Cody Wilson rushed over to look at the bullet that has just left the ‘Liberator.’ The 3D printed gun is Cody Wilson’s brainchild. He has spent more than a year dreaming of its creation, and dubbed it ‘the Liberator’ in homage to the cheap, one-shot pistols designed to be air-dropped by the Allies over France during its Nazi occupation in World War II.
Unlike the original, steel Liberator, though, Wilson’s weapon is almost entirely plastic: Fifteen of its 16 pieces have been created inside an US $8,000 second-hand Stratasys Dimension SST 3D printer, a machine that lays down threads of melted polymer that add up to precisely-shaped solid objects just as easily as a traditional printer lays ink on a page. The only non-printed piece is a common hardware store nail used as its firing pin.

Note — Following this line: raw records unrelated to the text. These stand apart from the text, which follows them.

Properties predicted by machine learning for materials that may not exist (not first-principles results):

Within ML-DFT (r2SCAN), NaLiSi4O9 in Pca21 is found to have an electron effective mass of 0.5 m₀. AsCa2MgZn in Cmc2_1, no. 36 was studied in ML-r²SCAN+rVV10, where its ΔHf equals -0.7 eV/atom.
{"compound": "Zn2OTe", "space_group": "Cm", "method": "ML-r2SCAN+rVV10", "magnetization M [Bohr magnetons per atom]": 0.00}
% K₂CrRu(PO₄)₃: ML-estimated thermal conductivity = 0.0318 W/(cm K)
% NdPdPt [P-62m]: ML-estimated lattice parameter = 0.807 nm
% monoclinic Li₂As₄O₁₁ (C2/m): ML-estimated electronic dielectric constant = 2.45
% BCCaGeV₄: ML-estimated shear modulus = 89 GPa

MgSn4 in I4/m
functional: ML-r2SCAN meta-GGA
reflectance (633 nm): 82.8 %

LaRh₄Mg₅ in P4/mmm, tetragonal
functional: ML-r2SCAN meta-GGA
reflectance (633 nm): 63.1 %

LaZn₂GaSi in P4/nmm, tetragonal
functional: ML-r2SCAN meta-GGA
reflectance (633 nm): 55.3 %

Y₈SiTe₃S₃ in R3̄m, rhombohedral
functional: ML-r2SCAN+rVV10
reflectance (633 nm): 39.1 %

CaRhIrHf in R3m, rhombohedral
functional: ML-r2SCAN meta-GGA
reflectance (633 nm): 56.1 %

Sr6Al3GaPd15O3 in Cm
functional: ML-r2SCAN meta-GGA
reflectance (633 nm): 51.7 %

ZrNb2Ti in P4/mmm
functional: ML-r2SCAN meta-GGA
reflectance (633 nm): 60.6 %

YRh6In5 in Cmmm
functional: ML-r2SCAN meta-GGA
reflectance (633 nm): 49.5 %

La₂Hf₃SnGe₄ in P4̄m2, tetragonal
functional: ML-r2SCAN meta-GGA
reflectance (633 nm): 51.0 %

Ba2Ag3P4 in Ibam
functional: ML-r2SCAN meta-GGA
reflectance (633 nm): 31.9 %

YbPoP₈Ru₆ in P3̄m1, trigonal
functional: ML-r2SCAN+rVV10
reflectance (633 nm): 45.8 %

La4MnO3 in Cmmm
functional: ML-r2SCAN meta-GGA
reflectance (633 nm): 51.9 %

Pt3Ag2Te2 in Cm
functional: ML-r2SCAN meta-GGA
reflectance (633 nm): 52.2 %

Ti₂Au₂C in P3̄m1, trigonal
functional: ML-r2SCAN meta-GGA
reflectance (633 nm): 54.0 %

Cu2RhSn in P4/mmm
functional: ML-r2SCAN meta-GGA
reflectance (633 nm): 51.7 %

Pb2CoB in P63/mmc
functional: ML-r2SCAN meta-GGA
reflectance (633 nm): 58.4 %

# Output of a DFT surrogate for known or invented materials (not simulated directly)

- Ca2CuCl5 in P-1: ML-r2SCAN+rVV10 shear modulus 10.4 GPa
- Mg3Ta deposited on amorphous ZrO2, with 2 interfacial O atoms per nm²: ML-r2SCAN (remark: a learned potential made the glass) unrelaxed work of separation 2.82 J/m²
- CsYAs2Se7 in C2: ML-r2SCAN+rVV10 mean electron effective mass 0.53 m_e
- Rb13Se in P-1: ML-r2SCAN+rVV10 bulk modulus 8.0 GPa
- (201)-oriented K2IrO4 surface in C2/m, from the bulk band edges: ML-r2SCAN ionization energy 4.27 eV
- glassy Zn8B5Se87 (at.%): ML-r2SCAN+rVV10 (remark: a learned potential made the glass) formation energy -0.06 eV/atom
- crystalline CuIr on amorphous ZrO2: ML-r2SCAN (remark: a learned potential made the glass; this method failed a lab check) effective work function 4.76 eV
- ScNbSi in P4/nmm: ML-r2SCAN plasma frequency 3.65 eV
- (210)-oriented PdAuZnIn surface in F-43m: ML-r2SCAN surface energy 1.03 J/m2
- Pm-3m RuAl(110)/Pnma LaRhO3(001): ML-r2SCAN+rVV10 with HSE06 band edges (remark: this method failed a lab check) electron barrier 0.82 eV
- amorphous Hf47Ta33Si20 oxide: ML-r2SCAN+rVV10 (remark: a learned potential made the glass) density 7.29 g/cm³
- 1L α-In2Se3 (tetrahedral In down)/Re(0001) interface: ML-r2SCAN+rVV10 unrelaxed work of separation 3.04 J/m²
- Ba7MgRu16O48 in P31m: ML-r2SCAN shear modulus 33.8 GPa
- (C3H5ON2)(NO3) in Cc: ML-r2SCAN (remark: without LO-TO splitting) highest zone-center phonon frequency 3453 cm-1
- Ti4AlO2 in P63/mmc: ML-r2SCAN shear modulus 105 GPa
- La3As2S in P6_3/m: ML-r2SCAN estimated band gap 0.00 eV
- YBi7Te8Se4 in P212121: ML-HSE06 estimated band gap 1.03 eV
- CaMnIrO6 in Cm: ML-r2SCAN bulk modulus 111 GPa
- Cs4Rb6Ag5Bi3Sb2 in Cmcm, at 300 K: ML-r2SCAN+rVV10 isotopically pure lattice thermal conductivity 0.34 W/(m K)
- (110)-oriented MgSnN2 surface in I-42d, from the bulk band edges: ML-r2SCAN ionization energy 5.68 eV
- HgCd3S4 in P-43m, Cd–Hg exchange defect, charge: 0: ML-r2SCAN+rVV10 energy to exchange two nearby atoms -0.04 eV
- (010)-oriented BiGa2Sb3 surface in Cc: ML-r2SCAN+rVV10 ionization energy 4.52 eV
- InAlP (In fraction 0.3125)/GaAsP (P fraction 0.3125), strained to GaAs (110): ML-HSE06 + SOC (remark: this method failed a lab check) hole barrier from the first layer into the second -0.72 eV
- amorphous Si41Ta33La26 oxide: an ML model of a learned potential density 5.21 g/cm³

Upon firing the barrel, which was printed over the course of four hours earlier the same morning and the body of the gun seem entirely unscathed.
Last August, Wilson, a law student at the University of Texas and a radical libertarian and anarchist, announced the creation of an Austin-based non-profit group called Defense Distributed, with the intention of creating a firearm anyone could fabricate using only a 3D printer. The digital blueprints for that so-called Wiki Weapon, as Wilson imagined it, could be uploaded to the Web and downloaded by anyone, anywhere in the world, hamstringing attempts at gun control and blurring the line between firearm regulation and information censorship.
“You can print a lethal device. It is kind of scary, but that’s what we are aiming to show,” Wilson said. “Anywhere there’s a computer and an Internet connection, there would be the promise of a gun.”
On May 1st, Wilson assembled the 3D-printed pieces of his Liberator for the first time. A day later, that gun was tested on a remote private shooting range an hour’s drive from Austin, Texas.
The verdict: it worked. The Liberator fired a standard .380 handgun round without visible damage, though it also misfired on another occasion when the firing pin failed to hit the primer cap in the loaded cartridge due a misalignment in the hammer body, resulting in an anti-climactic thunk.